**TEXT SECTION**
****************
RE: See Other

john.nj.davies Wed, 28 Mar 2012 01:37:47 -0700

"I'm doing this because of promise of interestingly unexpected re-use"

Dan - you are not convincing me of the cost-benefit trade off here...!

-----Original Message-----
From: Dan Brickley [mailto:[email protected]]
Sent: 28 March 2012 02:31
To: Melvin Carvalho
Cc: Jeni Tennison; [email protected]; public-lod community
Subject: See Other

On 27 March 2012 20:23, Melvin Carvalho <[email protected]> wrote:

> I'm curious as to why this is difficult to explain.  Especially since
> I also have difficulties explaining the benefits of linked data.
> However, normally the road block I hit is explaining why URIs are important.

Alice: So, you want to share your in-house thesaurus in the Web as 'Linked 
Data' in SKOS?

Bob: Yup, I saw [inspirational materials] online and a few blog posts, it looks 
easy enough. We've exported it as RDF/XML SKOS already. Here, take a look...
****************
**APPLY WHAT YOU READ**
1. List every header field name, such as "From", that appears in the quoted block under "-----Original Message-----" in the "See Other" email.
2. According to the "See Other" email, in which format has Bob's side already exported the thesaurus?
****************
{"compound": "InGaZnO₄ in the amorphous phase", "system": "In atom (bonded to 6 O; 3.63 Å from the defect) at an O vacancy holding one H (charge +1; as H on metal; the missing O was bonded to 3 In and 1 Ga; nearest metals In at 1.9 Å, In at 2.1 Å, Ga at 2.4 Å, In at 2.4 Å and Ga at 3.3 Å)", "method": "HSE06 on r²SCAN geometries", "remark": "such values missed their lab check, which had only other elements; a learned potential made the glass; includes a lasting rearrangement of the glass", "¹¹⁵In nuclear quadrupole coupling constant (C_Q) [MHz]": 226}
{"compound": "amorphous InGaZnO_x (In/Ga/Zn molar ratio 5/1/3)", "system": "In atom (bonded to 6 O at 2.09 to 2.24 Å), defect-free, melt-quenched sample 3", "method": "LAK on r²SCAN geometries", "remark": "such values missed their lab check, which had only other elements; a learned potential made the glass", "¹¹⁵In nuclear quadrupole coupling constant (C_Q) [MHz]": 140}
{"compound": "amorphous In-Ga mixed oxide with a molar In-to-Ga ratio of 3:1", "system": "In atom (bonded to 5 O; 2.27 Å from the defect) at an O vacancy (charge +2; the missing O was bonded to 3 In and 1 Ga; nearest metals Ga at 1.9 Å, In at 2.3 Å, In at 2.5 Å, In at 2.5 Å and In at 3.4 Å)", "method": "r2SCAN meta-GGA", "remark": "such values missed their lab check, which had only other elements; a learned potential made the glass; includes a lasting rearrangement of the glass", "¹¹⁵In nuclear quadrupole coupling constant (C_Q) [MHz]": -376, "quadrupolar asymmetry parameter ηQ": 0.73}
{"compound": "amorphous In2O3", "system": "In atom (bonded to 6 O; to 4 O without the defect; 2.75 Å from the defect) at interstitial H (charge -1; as a hydroxyl; nearest metals In at 2.6 Å, In at 2.6 Å, In at 2.8 Å, In at 2.9 Å and In at 3.0 Å)", "method": "LAK on r²SCAN geometries", "remark": "such values missed their lab check, which had only other elements; a learned potential made the glass; it may ionize in a larger cell; metals trap two of the electrons, and in HSE06 such forms are almost never as stable as charge +1; includes a lasting rearrangement of the glass", "¹¹⁵In nuclear quadrupole coupling constant (C_Q) [MHz]": -193}
{"compound": "amorphous In-Ga oxide (In:Ga = 1:5)", "system": "In atom (bonded to 5 O; 3.50 Å from the defect) at an O vacancy holding one H (charge -1; as H on metal; the missing O was bonded to 3 Ga; nearest metals Ga at 1.9 Å, Ga at 2.0 Å, Ga at 2.6 Å, Ga at 3.2 Å and Ga at 3.4 Å)", "method": "LAK on r²SCAN geometries", "remark": "such values missed their lab check, which had only other elements; a learned potential made the glass; metals trap two of the electrons, and in HSE06 such forms are almost never as stable as charge +1", "¹¹⁵In nuclear quadrupole coupling constant (C_Q) [MHz]": -273}
{"compound": "amorphous InGaZnO_x (In/Ga/Zn molar ratio 2/1/1)", "system": "In atom (bonded to 5 O at 2.09 to 2.28 Å), defect-free, melt-quenched sample 4", "method": "LAK on r²SCAN geometries", "remark": "such values missed their lab check, which had only other elements; a learned potential made the glass", "¹¹⁵In nuclear quadrupole coupling constant (C_Q) [MHz]": 207}
{"compound": "amorphous In-Ga mixed oxide with a molar In-to-Ga ratio of 1:1", "system": "In atom (bonded to 6 O; 3.77 Å from the defect) at interstitial H (charge +1; as a hydroxyl; nearest metals Ga at 2.5 Å, Ga at 2.6 Å, In at 2.7 Å, In at 3.0 Å and In at 3.0 Å)", "method": "LAK on r²SCAN geometries", "remark": "such values missed their lab check, which had only other elements; a learned potential made the glass", "¹¹⁵In nuclear quadrupole coupling constant (C_Q) [MHz]": 304}
{"compound": "amorphous In-Ga-Zn oxide (In:Ga:Zn = 1:1:2)", "system": "In atom (bonded to 6 O; 3.06 Å from the defect) at an O vacancy holding two H (charge 0; as two H on metals; the missing O was bonded to 2 In and 2 Zn; nearest metals Zn at 1.8 Å, In at 2.2 Å, In at 2.4 Å, Zn at 3.0 Å and Ga at 3.4 Å)", "method": "LAK on r²SCAN geometries", "remark": "such values missed their lab check, which had only other elements; a learned potential made the glass", "¹¹⁵In nuclear quadrupole coupling constant (C_Q) [MHz]": 331}
{"compound": "amorphous In-Ga-Zn oxide (In:Ga:Zn = 2:1:3)", "system": "In atom (bonded to 5 O and 1 H; to 5 O without the defect; 2.20 Å from the defect) at an O vacancy holding one H (charge -1; as H on metal; the missing O was bonded to 1 In, 2 Ga and 1 Zn; nearest metals Ga at 1.3 Å, In at 1.7 Å, Zn at 2.7 Å, Ga at 3.1 Å and Zn at 3.3 Å)", "method": "r2SCAN meta-GGA", "remark": "such values missed their lab check, which had only other elements; a learned potential made the glass; metals trap two of the electrons, and in HSE06 such forms are almost never as stable as charge +1", "¹¹⁵In nuclear quadrupole coupling constant (C_Q) [MHz]": 166, "quadrupolar asymmetry parameter ηQ": 0.12}
{"compound": "amorphous InGaZnO_x (In/Ga/Zn molar ratio 2/1/2)", "system": "In atom (bonded to 5 O; to 6 O without the defect; 2.54 Å from the defect) at an O vacancy (charge +2; the missing O was bonded to 3 In; nearest metals In at 2.5 Å, In at 2.5 Å, In at 2.5 Å, In at 3.3 Å and Zn at 3.4 Å)", "method": "r2SCAN meta-GGA", "remark": "such values missed their lab check, which had only other elements; a learned potential made the glass; includes a lasting rearrangement of the glass; the sign means little, as η is near 1", "¹¹⁵In nuclear quadrupole coupling constant (C_Q) [MHz]": -298, "quadrupolar asymmetry parameter ηQ": 0.99}
{"compound": "amorphous InGaZnO_x (In/Ga/Zn molar ratio 3/1/2)", "system": "In atom (bonded to 5 O; 3.39 Å from the defect) at an O vacancy (charge 0; the missing O was bonded to 1 In, 1 Ga and 2 Zn; nearest metals Ga at 1.8 Å, Zn at 1.9 Å, Zn at 2.4 Å, In at 2.5 Å and In at 3.4 Å)", "method": "LAK on r²SCAN geometries", "remark": "such values missed their lab check, which had only other elements; a learned potential made the glass", "¹¹⁵In nuclear quadrupole coupling constant (C_Q) [MHz]": 194}
{"compound": "amorphous InGaZnO_x (In/Ga/Zn molar ratio 4/2/3)", "system": "In atom (bonded to 5 O at 2.07 to 2.27 Å), defect-free, melt-quenched sample 4", "method": "HSE06 on r²SCAN geometries", "remark": "such values missed their lab check, which had only other elements; a learned potential made the glass", "¹¹⁵In nuclear quadrupole coupling constant (C_Q) [MHz]": 213}
{"compound": "amorphous In-Ga-Zn oxide (In:Ga:Zn = 1:2:1)", "system": "In atom (bonded to 6 O; 3.40 Å from the defect) at an O vacancy holding two H (charge +2; as one H on metal and a hydroxyl; the missing O was bonded to 1 In, 2 Ga and 1 Zn; nearest metals Ga at 1.7 Å, Ga at 2.2 Å, In at 2.4 Å, Zn at 2.5 Å and Zn at 3.6 Å)", "method": "LAK on r²SCAN geometries", "remark": "such values missed their lab check, which had only other elements; a learned potential made the glass", "¹¹⁵In nuclear quadrupole coupling constant (C_Q) [MHz]": -241}
{"compound": "amorphous In-Ga oxide (In:Ga = 2:1)", "system": "In atom (bonded to 5 O at 2.06 to 2.45 Å), defect-free, quenched sample 1", "method": "HSE06 on r²SCAN geometries", "remark": "such values missed their lab check, which had only other elements; a learned potential made the glass", "¹¹⁵In nuclear quadrupole coupling constant (C_Q) [MHz]": 277}
{"compound": "amorphous InGaZnO_x (In/Ga/Zn molar ratio 4/1/1)", "system": "In atom (bonded to 5 O at 2.08 to 2.23 Å), defect-free, melt-quenched sample 1", "method": "LAK on r²SCAN geometries", "remark": "such values missed their lab check, which had only other elements; a learned potential made the glass", "¹¹⁵In nuclear quadrupole coupling constant (C_Q) [MHz]": 263}
{"compound": "amorphous InGaZnO_x (In/Ga/Zn molar ratio 3/1/1)", "system": "In atom (bonded to 5 O at 2.06 to 2.20 Å), defect-free, melt-quenched sample 3", "method": "r²SCAN with semicore states", "remark": "such values missed their lab check, which had only other elements; a learned potential made the glass", "¹¹⁵In nuclear quadrupole coupling constant (C_Q) [MHz]": -209}
{"compound": "amorphous In-Ga-Zn oxide (In:Ga:Zn = 1:1:4)", "system": "In atom (bonded to 6 O; 3.98 Å from the defect) at interstitial H (charge -1; as a hydroxyl; nearest metals Zn at 2.4 Å, Zn at 2.4 Å, Ga at 3.1 Å, In at 3.4 Å and Ga at 3.4 Å)", "method": "LAK on r²SCAN geometries", "remark": "such values missed their lab check, which had only other elements; a learned potential made the glass; metals trap two of the electrons, and in HSE06 such forms are almost never as stable as charge +1", "¹¹⁵In nuclear quadrupole coupling constant (C_Q) [MHz]": 331}
{"compound": "amorphous In-Zn mixed oxide with a molar In-to-Zn ratio of 2:1", "system": "In atom (bonded to 6 O; 3.25 Å from the defect) at an O vacancy (charge +2; the missing O was bonded to 3 In; nearest metals In at 2.2 Å, In at 2.2 Å, In at 2.8 Å, In at 3.3 Å and In at 3.6 Å)", "method": "HSE06 on r²SCAN geometries", "remark": "such values missed their lab check, which had only other elements; a learned potential made the glass; includes a lasting rearrangement of the glass", "¹¹⁵In nuclear quadrupole coupling constant (C_Q) [MHz]": -243}
{"compound": "amorphous In-Zn mixed oxide with a molar In-to-Zn ratio of 1:2", "system": "In atom (bonded to 4 O; to 5 O without the defect; 2.69 Å from the defect) at an O vacancy (charge +2; the missing O was bonded to 3 In and 1 Zn; nearest metals In at 2.3 Å, Zn at 2.5 Å, In at 2.7 Å, In at 3.2 Å and In at 3.3 Å)", "method": "r2SCAN meta-GGA", "remark": "such values missed their lab check, which had only other elements; a learned potential made the glass", "¹¹⁵In nuclear quadrupole coupling constant (C_Q) [MHz]": -265, "quadrupolar asymmetry parameter ηQ": 0.86}
{"compound": "amorphous InGaZnO_x (In/Ga/Zn molar ratio 1/3/6)", "system": "In atom (bonded to 5 O at 2.03 to 2.47 Å), defect-free, melt-quenched sample 1", "method": "LAK on r²SCAN geometries", "remark": "such values missed their lab check, which had only other elements; a learned potential made the glass", "¹¹⁵In nuclear quadrupole coupling constant (C_Q) [MHz]": 263}
{"compound": "amorphous In-Ga mixed oxide with a molar In-to-Ga ratio of 1:2", "system": "In atom (neighbours O at 2.13, 2.13, 2.20, 2.23 and 2.34 Å; H at 1.84 Å; nearest metal Ga at 3.03 Å; 1.84 Å from the defect) at interstitial H (charge -1; as H on metal; nearest metals In at 1.8 Å, Ga at 2.1 Å, Ga at 3.1 Å, Ga at 3.4 Å and Ga at 3.7 Å)", "method": "r2SCAN meta-GGA", "remark": "such values missed their lab check, which had only other elements; a learned potential made the glass; usually not the lowest form at this charge; the sign means little, as η is near 1", "¹¹⁵In nuclear quadrupole coupling constant (C_Q) [MHz]": 255, "quadrupolar asymmetry parameter ηQ": 0.90}
{"compound": "amorphous In-Ga-Zn oxide (In:Ga:Zn = 2:2:1)", "system": "In atom (bonded to 5 O; 3.07 Å from the defect) at interstitial H (charge +1; as a hydroxyl; nearest metals In at 2.4 Å, In at 2.6 Å, Ga at 2.7 Å, In at 3.1 Å and In at 3.3 Å)", "method": "r2SCAN meta-GGA", "remark": "such values missed their lab check, which had only other elements; a learned potential made the glass; includes a lasting rearrangement of the glass", "¹¹⁵In nuclear quadrupole coupling constant (C_Q) [MHz]": -183, "quadrupolar asymmetry parameter ηQ": 0.61}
****************
**TASK-BY-TASK ANSWERS**
1. From, Sent, To, Cc, Subject

2. RDF/XML SKOS